The Bigger Picture: Women’s Hockey Is Being Celebrated

One of the most meaningful parts of this episode is what happened after the championship.

Hayley described Montreal embracing the team — sports bars, city hall visits, Canadiens fans chanting for the Victoire, team celebrations, and a parade.

That matters.

Not long ago, women’s hockey champions often did not receive this kind of public celebration. The fact that Montreal showed up for this team is a sign of where the game is going. The PWHL is not just giving elite women a place to play. It is giving fans, families, and young girls a chance to see women’s hockey treated with the stage, respect, and excitement it deserves.

For every young girl watching, that visibility matters.

They are not just seeing a championship. They are seeing possibility.


What Young Players Should Take From This Episode

Hayley’s Walter Cup story is full of lessons that apply far beyond professional hockey.

1. Stay calm when the moment gets big.
Montreal did not panic in Game 1. They found a way.

2. Trust the skills you have been building.
Hayley’s Game 3 goal came from confidence, timing, and decision-making.

3. Learn from painful losses.
Game 3 hurt, but Montreal used it to play better in Game 4.

4. Keep playing the right way, even when you are ahead.
The team protected the shutout and finished with pride.

5. Celebrate fully.
Championship moments are rare. Take them in.

6. Know your value.
Hayley’s historic year shows what can happen when a player embraces who they are and how they help teams win.


Final Thoughts

This episode is a celebration of Hayley Scamurra, the Montreal Victoire, and the continued rise of women’s hockey.

But it is also a teaching episode.

It teaches young players that confidence grows over time.
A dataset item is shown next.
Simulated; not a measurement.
{"formula": "Tl3VS4", "space_group": "I-43m", "property": "Seebeck coefficient against doping and temperature", "of": {"carriers": "holes"}, "method": {"name": "Boltzmann equation at a constant relaxation time, on r²SCAN's bands with spin–orbit coupling and without rVV10", "program": "The DFT code and BoltzTraP2 26.3.1", "known_error": "In our only tests with gaps over 1 eV in r²SCAN, on three oxides and TiCoSb, whose gaps reach 2.2 eV, it fell short of all 14 measured coefficients, typically by a third."}, "notes": ["BoltzTraP2 interpolated the bands from 75 k-points that symmetry leaves distinct, and misses further points near the edges by about 3 meV.", "Each mass is that of one parabolic band with as many holes and the same conductivity or Seebeck coefficient.", "While one sign of carrier conducts, the coefficient depends on how the relaxation time changes with energy, and not on its length. The second set of values has scattering in proportion to the density of states, which in doped crystals missed measurements by more, nearly always falling short, and sometimes had the wrong sign.", "Doping only moves the Fermi level in the static crystal's bands, which is crude at 10²¹ per cm³. Phonon drag and polarons are left out, and whether the crystal can be so doped or so heated isn't calculated.", "The remaining notes are on the crystal's structure and ground state.", "The gap in r²SCAN+rVV10 is typically 20 to 30% too narrow, by our tests."], "caution": "Some of these results are doubtful; see the notes after them.", "values": {"net_doping_per_cm3": [1e+18, 1e+19, 1e+20, 1e+21], "seebeck_coefficient_microvolt_per_K": {"300 K": [722, 524, 328, 147], "600 K": [805, 607, 409, 216], "900 K": [847, 649, 451, 254]}, "seebeck_coefficient_with_scattering_by_density_of_states_microvolt_per_K": {"300 K": [655, 457, 262, 94], "600 K": [757, 559, 362, 176], "900 K": [817, 619, 421, 230]}, "conductivity_over_relaxation_time_1e18_per_ohm_m_s": {"300 K": [0.016, 0.16, 1.6, 14], "600 K": [0.012, 0.12, 1.2, 11], "900 K": [0.0095, 0.095, 0.94, 9.0]}, "fermi_level_below_the_valence_band_top_eV": {"300 K": [-0.15, -0.1, -0.03, 0.04], "600 K": [-0.37, -0.25, -0.13, 0.0], "900 K": [-0.61, -0.43, -0.25, -0.06]}, "conductivity_mass_in_electron_masses": {"300 K": [1.8, 1.8, 1.8, 2.0], "600 K": [2.4, 2.4, 2.4, 2.6], "900 K": [3.0, 3.0, 3.0, 3.1]}, "seebeck_mass_in_electron_masses": {"300 K": [5.9, 5.9, 5.9, 5.9], "600 K": [5.6, 5.6, 5.6, 5.5], "900 K": [5.2, 5.2, 5.2, 5.1]}, "highest_power_factor_over_relaxation_time_1e10_W_per_m_K2_s": {"300 K": 30, "600 K": 50, "900 K": 58}, "doping_at_that_power_factor_per_cm3": {"300 K": 8e+20, "600 K": 1e+21, "900 K": 1e+21}, "seebeck_coefficient_at_that_power_factor_microvolt_per_K": {"300 K": 164, "600 K": 216, "900 K": 254}, "gap_of_these_bands_eV": 2.1}, "structure": {"cell": {"a": 7.503}, "sites": [["Tl", "6b", 0, 0.5, 0.5], ["V", "2a", 0, 0, 0], ["S", "8c", 0.1657, 0.1657, 0.1657]], "relaxed_in": "r²SCAN+rVV10", "starting_structure": "a measured one from the Crystallography Open Database"}, "ground_state": {"method": "r²SCAN+rVV10", "program": "dft", "energy_above_hull_meV_per_atom": 0, "magnetic_order": "none"}, "notes_on_the_results": {"notes": ["The bands have a gap of 2.10 eV, against a gap of 2.12 eV without spin–orbit coupling.", "Within 0.3 eV of their top, the valence bands have maxima at N (6 valleys), at H (one valley, in one spin–orbit branch, 0.13 eV lower), at H (one valley, 0.16 eV lower) and at H (one valley, shared by 2 bands, 0.27 eV lower). Valleys with a barrier of under 15 meV between them count as one. Where the coupling parts the spins, a valley that is named for a point may lie beside it.", "The highest power factor is sought among the dopings of 10¹⁷ to 10²¹ per cm³ that give the coefficient the carriers' own sign, and leave the Fermi level within 0.5 eV of the gap. At 600 and 900 K it is still rising at one of those limits."]}, "run_times": {"this_property": ["r²SCAN single point, 2 runs (8 atoms): 3 s (4×4×4 k-mesh) and 6 s (6×6×6 k-mesh) on 4 vCPUs (AMD EPYC).", "r²SCAN single point with band energies, 2 runs (8 atoms, 4×4×4 k-mesh): 5 s (bands at 16 k-points) and 6 s (bands at 32 k-points) on 4 vCPUs (AMD EPYC).", "r²SCAN+SOC single point with band energies, 2 runs (8 atoms, 4×4×4 k-mesh): 15 s (bands at 11 k-points) and 22 s (bands at 16 k-points) on 4 vCPUs (AMD EPYC).", "r²SCAN+SOC single point with band energies (8 atoms, 4×4×4 k-mesh, bands at 80 k-points): 19 s on 16 vCPUs (AMD EPYC).", "BoltzTraP2, band interpolation and Boltzmann transport (8 atoms, 22 bands, 75 irreducible k-points): 11 s on 4 vCPUs (AMD EPYC).", "BoltzTraP2, band interpolation and search for valleys (8 atoms, 22 bands, 75 irreducible k-points): 4 s on 4 vCPUs (AMD EPYC).", "Together these used 9.9 vCPU-minutes."]}}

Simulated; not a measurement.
{"formula": "CaZr4N5", "space_group": "Immm", "property": "optical response and colour of a metal", "method": {"name": "r²SCAN", "program": "dft", "known_error": "In our tests on 21 metals, its reflectance near 633 nm missed the measured one by 4 percentage points in the median, but by 19 to 28 in copper, TiN and AuAl₂, and in an earlier test by 38 in VN."}, "notes": ["The spectrum is that of independent particles, without local fields or spin–orbit coupling. The free electrons' damping isn't calculated, but taken as 0.1 eV. The transitions between bands are smeared by 0.1 eV, and their lifetimes, which would smooth peaks and dips, are left out.", "A reflectance is a flat surface's at normal incidence, and the colour is that of its mirror reflection in daylight. They and ε are means over polarisations. The film is free-standing and has that mean ε, and the sunlight is AM1.5G. The sphere is far smaller than the wavelength, and a value for a range is a mean over photon energy. The dip is the lowest clear local minimum from 390 to 750 nm, and its place is only rough.", "The lowest plasmon is taken as the first energy at which ε₁ rises through zero with an ε₂ under 2, or under 5 if that zero is sharp. The strongest peak of energy loss can lie far higher."], "structure": {"cell": {"a": 3.261, "b": 4.625, "c": 16.429}, "sites": [["Ca", "2a", 0, 0, 0], ["Zr", "4i", 0, 0, 0.2015], ["Zr", "4i", 0, 0, 0.4004], ["N", "2d", 0.5, 0, 0.5], ["N", "4j", 0.5, 0, 0.1081], ["N", "4j", 0.5, 0, 0.3009]], "relaxed_in": "r²SCAN", "starting_structure": "a calculated one from the Alexandria database"}, "values": {"unscreened_plasma_energy_of_free_electrons_eV": 5.89, "least_unscreened_plasma_energy_over_polarisations_eV": 4.58, "polarisation_of_plasmon_and_onset": "along b", "lowest_plasmon_eV": 2.41, "interband_onset_eV": null, "width_of_clear_window_above_plasmon_eV": 0.17, "reflectance_percent": {"450 nm": 8, "550 nm": 67, "633 nm": 81, "650 nm": 83}, "permittivity_at_633_nm": {"ε1": -6.5, "ε2": 2.2}, "dip_in_reflectance": {"wavelength_nm": 440, "reflectance_percent": 8}, "interband_ε2": {"0.5 eV": 14, "0.75 eV": 34, "1 eV": 15, "1.25 eV": 9.1, "1.5 eV": 5.0, "2 eV": 1.6, "3 eV": 1.6, "5 eV": 5.8}, "plasmonic_quality_−ε1/ε2_at_633_nm": 3.0, "colour_CIELAB": {"L*": 83, "a*": 1, "b*": 73, "C*": 73}, "sunlight_absorbed_by_an_opaque_piece_percent": 31, "daylight_through_a_10_nm_film_percent": 81, "width_of_hyperbolic_range_eV": 0.0, "absorption_of_a_small_sphere_in_water_um2_per_um3": {"400 to 700 nm": 43, "700 to 1350 nm": 3.8}, "mean_interband_ε2_from_800_to_2500_nm": 17}, "ground_state": {"method": "r²SCAN", "program": "dft", "energy_above_hull_meV_per_atom": 29, "magnetic_order": "none"}, "notes_on_the_results": {"notes": ["The free electrons' plasma energy is 5.89 eV (6.2 along a, 6.6 along b and 4.6 along c). The plasmon is given for light polarised along b, where the crystal conducts best. With the transitions between bands, the lowest plasmon lies at 2.41 eV, where that polarisation's ε₁ rises through zero and ε₂, with the free electrons' part, is 0.86. By axis, the lowest plasmons are: 2.48 eV along a, 2.41 eV along b and 2.68 eV along c.", "Up to 8 eV, the mean ε₂ of the transitions between bands has a local peak of 36 at 0.7 eV. For light polarised along b, the ε₂ of the transitions between bands is already over 1 at 0.3 eV, the lowest energy that is looked at, so no onset is given. But it falls under 1 higher up. Counting only energies below 5 eV, it stays there longest from 1.95 eV, and that stretch ends at 2.58 eV. It stays under 1 from the plasmon up to 2.58 eV, which is a clear window of 0.17 eV.", "At 633 nm, depending on the polarisation, it reflects 85% along a, 81% along b and 78% along c, a contrast of 7 points.", "Between 0.5 and 5 eV, a small sphere of it in water absorbs with its most prominent peak at 2.15 eV, where its cross-section for each volume is 138 μm² per μm³ and ε is −3.7 + 1.1i for the polarisation that absorbs most. The sphere's plasmon needs ε₁ near −3.5 and a small ε₂.", "From 2.42 eV to 2.67 eV, ε₁ is negative for one polarisation and positive for another. But to count as hyperbolic it has to be larger in size than ε₂ in both, and no such range is 0.05 eV wide. Within that stretch it comes nearest at 2.52 eV, where ε is 0.40 + 0.80i along a, 1.1 + 1.0i along b and −1.4 + 1.3i along c."]}, "run_times": {"this_property": ["r²SCAN single point with independent-particle optics (10 atoms, 480 k-points, 240-point k-mesh for the optics, 109 bands, k·p interpolation between the k-points): 77 s on 4 vCPUs (AMD EPYC)."]}}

It teaches teams that pressure can be handled together. It teaches hockey families that the biggest moments are often built from small decisions, honest reflection, and deep trust.

And maybe most importantly, it reminds every young girl listening that these dreams are real.

The Walter Cup is real. The stage is real. The celebration is real. And the next generation is watching.

From everyone at Our Girls Play Hockey, congratulations to Hayley Scamurra and Montreal on an unforgettable championship run. Keep learning, keep believing, and keep playing the game with joy.